The Free Trade
Agreement (the “FTA”) between the Sultanate of Oman and the United States (the
“US”) and entered into force on 1 January 2009 governs, inter alia, the
establishment of legal entities in Oman by entities incorporated in the United
States and vice versa.
In a previous
article, we discussed the early stages of implementation of the FTA. The first
meeting of the FTA Joint Committee, chaired jointly by the MOCI and the Office
of US Trade Representative, took place in February 2010. Since then, officials
of the two governments have been meeting on a regular basis within that
framework to discuss various issues arising pursuant to the implementation of
the FTA.
Below is an outline
of three key issues that have been addressed concerning the establishment of
companies and branches of companies in Oman.
Establishment
Under the FTA, only
100% US-owned entities are permitted to establish a company in Oman without the
need for an Omani partner. However, the strict interpretation of this rule
affected large US corporations, including the ones listed on the stock market,
which, having a wide shareholder base that includes some non-US citizens, would
not qualify. Accordingly, the MOCI has taken the view that, provided that the
company which is seeking registration in Oman is a qualitatively “American”
entity, there should be no problems registering it under the US FTA in Oman.

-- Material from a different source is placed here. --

Relaxed structures from a DFT study of Ti(OMe)4 adsorbed on fluorinated α-Al2O3(0001), with 15.3 bridging F per nm²

They can include metastable forms and reference structures, such as a clean host or a free molecule. Learned potentials proposed many of the starting structures, and made any amorphous part.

The MOCI reviews whether a company should be considered as qualitatively
“American” on case-by-case basis, looking at a variety of factors such as the
activities and history of the company. In some cases, the MOCI will not delve
into the nationalities of its shareholders.
The minimum capital
requirement for a 100% US-owned entity to become established in Oman is OMR
20,000 as opposed to other foreign-owned companies, where the minimum share
capital requirement is OMR 150,000. The registration process for a US-owned
entity in Oman is straightforward and has been streamlined.
Equal
treatment
One of the benefits
for US companies under the FTA rule is that US companies shall be granted the
same treatment in Oman as a wholly owned Omani company. However, there is an
important exception to this rule. That is, an established US company is not
permitted to act as the “local partner” of another foreign company wishing to
set up a presence in Oman, i.e., a US company cannot be used to satisfy the
minimum 30% local ownership requirement for a foreign company looking to establish
in Oman. This requirement can only be satisfied by an Omani national or a 100%
Omani-owned company.
Registration
of a branch
As a general rule, a
foreign company can only establish a branch office in Oman for the purpose of
performing a contract with the Omani Government (including contracts with
companies partly owned by the Omani Government).
However, a US
company may register a branch office in Oman pursuant to Ministerial Decision
102/2008 and in accordance with the FTA prior to obtaining or entering into any
contract with the Omani Government (including contracts with companies partly
owned by the Omani government).
Benefits
for US FTA companies operating in Oman
Further to the
above, US companies established in Oman under the FTA have a number of other
significant benefits for example, benefits regarding tariffs for importing and
exporting, and in the way that US companies established in Oman are granted
non-discriminatory rights to bid on contracts to supply Omani Government
entities and Omani Government purchasers.